The story exists in several variants. In some, both blades cut the leaves equally, but Muramasa's leaves stick to the blade while Masamune's slide past after being sliced. In others, the leaves cut by Masamune's blade reform and continue downstream. All versions reach the same moral conclusion.
Historians note that all known versions of this legend are historically impossible: the two smiths could not have met given the dates of their active careers. Still, both are treated as symbols of their respective periods. The legend persists because it says something Japan wanted to say about what a sword should be, and what kind of man should make one. The Masamune Prize, awarded irregularly at the Japanese Sword Making Competition, carries that same standard forward into the present.
Common questions
Who was Masamune the Japanese swordsmith?
Masamune was a medieval Japanese blacksmith active mainly between 1288 and 1328, working in Sagami Province during the Kamakura period. He is widely regarded as Japan's greatest swordsmith, known for creating tachi and tantō in the Sōshū school. Nine of his works are designated National Treasures of Japan.
What happened to the Honjo Masamune sword?
The Honjo Masamune was surrendered to a police station in Mejiro in December 1945 by its last known owner, Tokugawa Iemasa, under the American occupation's sword surrender order. In January 1946 it was handed to a man identified as Sgt. Coldy Bimore of the Foreign Liquidations Commission of AFWESPAC. Its location has been unknown ever since.
What are the Ten Great Disciples of Masamune?
The Juttetsu, or Ten Great Disciples of Masamune, are a group of ten swordsmiths out of the roughly fifteen he is believed to have trained. They include Shizu Saburo Kaneuji, Kinju, Go Yoshihiro, Saeki Norishige, Saemonzaburo, Kunishige, Kunitsugu, Naotsuna, Chogi, and Kanemitsu. Their work spread the Sōshū tradition into regional schools across Japan including the Mino, Echizen, and Chikuzen traditions.
How many Masamune swords are listed in the Kyōhō Meibutsuchō?

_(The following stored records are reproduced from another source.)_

Task: estimate the r2SCAN result for a neutral arsenic-site vacancy (V_{As}) (4-fold site) in tetragonal sodium beryllium arsenide (NaBe₄As₃) [P4/mmm] (supercell size: 64 atoms, reference: pure elements).
Answer: formation energy 3.2 eV

Task: estimate the HSE06 result for a neutral phosphorus-site vacancy (V_{P}) (next to 2 Mo, 1 P and 2 W) in monoclinic W₂Mo₂P₅As₃ [Cm] (supercell size: 36 atoms, reference: pure elements) (remark: doubtful: it includes the strain energy of another functional's geometry).
Answer: formation energy 4.2 eV

Q: What does r²SCAN+SOC give for neutral antisite lanthanum on the yttrium sublattice (La_{Y}) (site 1 of 2) in tetragonal La₁₂Y₃In intermetallic [P4/mmm] (supercell size: 32 atoms, reference: pure elements) (remark: doubtful: it includes the strain energy of another functional's geometry)?
A: The formation energy is -0.1 eV.

Task: estimate the HSE06 result for a neutral oxygen-site vacancy (V_{O}) in a sheet of ReOF₂ (supercell size: 32 atoms, reference: pure elements) (remark: doubtful: it includes the strain energy of another functional's geometry).
Answer: formation energy 3.2 eV

Q: What does optB88-vdW give for a neutral lanthanum-site vacancy (V_{La}) (next to 2 Pd and 1 Pt) in tetragonal La₈PtPd₅ intermetallic [I-4] (supercell size: 28 atoms, reference: pure elements) (remark: doubtful: it includes the strain energy of another functional's geometry)?
A: The formation energy is 1.6 eV.

Task: estimate the SevenNet-l3i5 (machine-learned potential) result for a neutral Y-on-Zr antisite in YZrMo4 [F-43m] (24-atom cell, from the pure elements).
Answer: formation energy 0.4 eV

Q: What does LDA give for a neutral selenium-site vacancy (V_{Se}) (site 2 of 6) in monoclinic Cd₄SSe₃ [Pm] (supercell size: 32 atoms, reference: pure elements) (remark: doubtful: it includes the strain energy of another functional's geometry)?
A: The formation energy is 3.0 eV.

Task: estimate the MS0 result for a neutral niobium-site vacancy (V_{Nb}) (next to 5 Ge and 5 Pt) in monoclinic niobium platinum germanide (NbPtGe) [P2₁/m] (supercell size: 36 atoms, reference: pure elements) (remark: doubtful: it includes the strain energy of another functional's geometry).
Answer: formation energy 1.1 eV

Q: What does PET-MAD-S 1.6 (machine-learned potential) give for neutral antisite titanium on the zirconium sublattice (Ti_{Zr}) (site 1 of 2) in triclinic zirconium titanium nitride (Zr₄Ti₃N₇) [P-1] (supercell size: 28 atoms, reference: pure elements)?
A: The formation energy is 0.1 eV.

Task: estimate the r²SCAN+SOC result for a neutral Au vacancy (13-fold site) in MgAu8Al2 [P-1] (33-atom cell, from the pure elements) (remark: doubtful: it includes the strain energy of another functional's geometry).
Answer: formation energy 0.6 eV

Task: estimate the PET-OMat-S (machine-learned potential) result for a neutral chlorine-site vacancy (V_{Cl}) in a sheet of cadmium chloride (CdCl₂) (supercell of 36 atoms, under chlorine-rich conditions).
Answer: formation energy 2.9 eV

Q: What does HSE06 give for a neutral nickel interstitial (Niᵢ) in tetragonal yttrium nickel zinc arsenide (Y₂Ni₄ZnAs₃) [P-4m2] (supercell size: 30 atoms, reference: pure elements) (remark: doubtful: it includes the strain energy of another functional's geometry)?
A: The formation energy is 1.9 eV.

Task: estimate the r2SCAN result for a neutral germanium-site vacancy (V_{Ge}) in monoclinic W₂GeSi₃ [P2₁/m] (supercell size: 24 atoms, reference: pure elements).
Answer: formation energy 1.9 eV

Task: estimate the HSE06 result for a neutral bismuth-site vacancy (V_{Bi}) (6-fold site) in a sheet of bismuth telluride (Bi₂Te₃) (supercell of 30 atoms, under bismuth-rich conditions) (remark: doubtful: it includes the strain energy of another functional's geometry).
Answer: formation energy 2.4 eV

Q: What does HSE06 give for a neutral phosphorus-site vacancy (V_{P}) in orthorhombic LiEuPSe₄ [Ama2] (supercell size: 28 atoms, reference: pure elements) (remark: doubtful: it includes the strain energy of another functional's geometry)?
A: The formation energy is 2.3 eV.

Task: estimate the SevenNet-l3i5 (machine-learned potential) result for a neutral oxygen-site vacancy (V_{O}) in cubic zirconium titanium oxide (Zr₃TiO) [Pm-3m] (supercell size: 35 atoms, reference: pure elements).
Answer: formation energy 3.9 eV

Q: What does PET-OMat-S+D3(BJ) (machine-learned potential) give for a neutral selenium-site vacancy (V_{Se}) (site 1 of 3) in triclinic Ga₈Se₃S₅ [P1] (supercell size: 32 atoms, reference: pure elements)?
A: The formation energy is 2.6 eV.

Q: What does MACE-MPA-0 (machine-learned potential) give for a neutral Na vacancy in NaLiBe2As2 [P-3m1] (54-atom cell, from the pure elements)?
A: The formation energy is 1.5 eV.

Task: estimate the r2SCAN result for a neutral carbon-site vacancy (V_{C}) (next to 2 Si and 2 Ta) in tetragonal TaSiC₂ [P-4m2] (supercell size: 32 atoms, reference: pure elements).
Answer: formation energy 2.1 eV

Task: estimate the PBEsol result for neutral antisite niobium on the tantalum sublattice (Nb_{Ta}) (site 1 of 2) in hexagonal tantalum niobium vanadium nitride (Ta₂NbV₃N₆) [P-6] (supercell size: 36 atoms, reference: pure elements).
Answer: formation energy 0.1 eV

Q: What does PBEsol give for a neutral carbon-site vacancy (V_{C}) (next to 6 Nb) in rhombohedral zirconium niobium carbide (Zr₂Nb₂C₃) [R-3m] (supercell size: 28 atoms, reference: pure elements)?
A: The formation energy is 0.4 eV.

Task: estimate the PET-OMat-S (machine-learned potential) result for neutral antisite indium on the arsenic sublattice (In_{As}) (site 2 of 2) in monoclinic InGaPAs [P2] (supercell size: 24 atoms, reference: pure elements).
Answer: formation energy 2.0 eV

Task: estimate the PBEsol result for a neutral cobalt-site vacancy (V_{Co}) (next to 4 Co and 4 Fe) in rhombohedral Fe₃Co₄ intermetallic [R3m] (supercell of 28 atoms, under cobalt-rich conditions).
Answer: formation energy 1.7 eV

Q: What does LDA give for a neutral platinum-site vacancy (V_{Pt}) (site 2 of 3) in tetragonal yttrium platinum copper germanide (Y₂Pt₄CuGe₃) [P-4m2] (supercell size: 30 atoms, reference: pure elements) (remark: doubtful: it includes the strain energy of another functional's geometry)?
A: The formation energy is 1.2 eV.

Q: What does r²SCAN+SOC give for a neutral phosphorus-site vacancy (V_{P}) in trigonal lanthanum rhodium phosphide (La₃Rh₉P₂) [P-3m1] (supercell size: 28 atoms, reference: pure elements) (remark: doubtful: it includes the strain energy of another functional's geometry)?
A: The formation energy is 3.9 eV.

Task: estimate the r²SCAN+SOC result for a neutral titanium-site vacancy (V_{Ti}) (14-fold site) in orthorhombic Ti₃Ru₄Al intermetallic [Pmmm] (supercell size: 32 atoms, reference: pure elements).
Answer: formation energy 5.1 eV

Task: estimate the HSE06+D3(BJ) result for a neutral S vacancy (next to 1 Sn and 2 Ta) in TaSn2S4Se2 [C2/m] (27-atom cell, from the pure elements) (remark: doubtful: it includes the strain energy of another functional's geometry).
Answer: formation energy 2.2 eV

Task: estimate the r2SCAN result for a neutral H interstitial in Mg2Hf2Ti [I4/mmm] (25-atom cell, from the pure elements).
Answer: formation energy -0.7 eV

Q: What does HSE06 give for a neutral tellurium-site vacancy (V_{Te}) (next to 6 In) in rhombohedral In₂Ga₂STe₃ [R3m] (supercell size: 32 atoms, reference: pure elements) (remark: doubtful: it includes the strain energy of another functional's geometry)?
A: The formation energy is 1.5 eV.

Q: What does PBEsol give for a neutral P-on-Sb antisite in Ga8P5Sb3 [R3] (32-atom cell, from the pure elements)?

The Kyōhō Meibutsuchō lists 59 swords attributed to Masamune out of a total of 248 entries, representing roughly one quarter of the entire catalogue. Of those 59, 18 had already been lost at the time of compilation. Supplemental volumes added two more, bringing the attributed total to 61.
What is the legend of Masamune vs Muramasa?
The legend describes a test where both smiths suspended their swords in a creek with the cutting edge against the current. Muramasa's blade cut everything that passed, while Masamune's left fish unharmed and cut only leaves. A watching monk declared Masamune's sword the finer of the two because it did not cut the innocent. Historians note the two smiths could not have actually met given the dates of their active careers.
What is the Masamune Prize in Japanese sword making?
The Masamune Prize is an award presented at the Japanese Sword Making Competition to a swordsmith who has created an exceptional work. It is not awarded every year, only when a blade of sufficient quality is produced.